Coding Game Story Two – How can Minions be used as a strategy and not just as a cartoon
This is part two of the Outbrain Haggling Game blog series. For the full description of the game we highly recommend you read the first part here.
When we heard about the game we were very excited. It’s fun to take a break from everyday work every once in a while to create something new and cool. Additionally, these games are a great opportunity to get to know coworkers we don’t get to interact with on a day to day basis. Moreover, the competitive nature of the haggling game was a huge draw to us – we love to win!
Before we describe our strategy and the implementation details, we want to reiterate the rules of the Haggling Game:
The game is played by two players who negotiate the division of a group of items between them. The goal of each player is to maximise their score.
At the start of the game a set of ‘items’ is placed on the table (for example, a pair of sunglasses, two cups and a pencil). The players must agree on how to divide these items between them. The items are worth a different amount to each of the players, and the players know only their own preferences, and have no idea of the opponent’s. The total worth of all objects on the table is the same for both players.
The game consists of 9 rounds. In each round one of the players receives an offer of how to split the items and decides whether to accept it or return a counteroffer. If after 9 rounds neither player has accepted any offer the game ends with both players receiving 0. If at any point an offer is accepted each player receives the amount that their portion of the goods is worth to them.
Strategy – General Overview
We implemented a collaborative strategy, using two types of players:
- The “Overlord”, our winning player
- The “Minions”, helper bots whose job was to give points to the Overlord while blocking other players.
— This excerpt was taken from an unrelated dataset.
Computed values

We ran r2SCAN on YRhAs (space group I41md) and found that its mass per unit volume is 7.424 g/cc, its avg. NN distance r_NN is 2.624 Å, its lattice constant a is 3.974 Å, its c-axis lattice parameter is 15.11 Å and its Y–neighbour distance averaged over the 12 closest atoms is 3.122 Å.
We ran r2SCAN on Cs2PtC2 (space group P-3m1) and found that its mass per unit volume is 5.484 g/cc, its avg. NN distance r_NN is 2.236 Å, its lattice constant a is 5.703 Å, its c-axis lattice parameter is 5.213 Å and its Pt–neighbour distance averaged over the 2 closest atoms is 1.972 Å. In the lab, it shows a = 5.63, c = 5.229 Å (diffraction).
We ran PBE on CoNiGe4 (space group P4/mmm) and found that its mass per unit volume is 7.300 g/cc, its avg. NN distance r_NN is 2.463 Å, its lattice constant a is 4.033 Å, its c-axis lattice parameter is 5.708 Å and its Ge–neighbour distance averaged over the 4 closest atoms is 2.470 Å.
When LaBiTe2F2 (space group P3m1) ((2,2) superlattice) is calculated with r2SCAN, the mass per unit volume is 6.435 g/cc, the avg. NN distance r_NN is 2.732 Å, the lattice constant a is 4.297 Å, the c-axis lattice parameter is 20.69 Å, the Bi–neighbour distance averaged over the 3 closest atoms is 2.544 Å and the La–neighbour distance averaged over the 3 closest atoms is 2.548 Å.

The Overlord and Minions recognize each other using a triple handshake protocol, based on mathematical calculations of the game parameters. Whenever a handshake completes successfully the Overlord requests the entire pot, while the Minion accepts the offer. In case the Overlord sees an unsuccessful handshake it moves to a competitive strategy and tries to claim the highest possible rewards using a player-vs-competitor bargaining strategy. Similarly, when a Minion realises that its opponent isn’t the Overlord it requests the entire pot in every round until the end of the game. This effectively blocks the opponent from receiving any points in this game.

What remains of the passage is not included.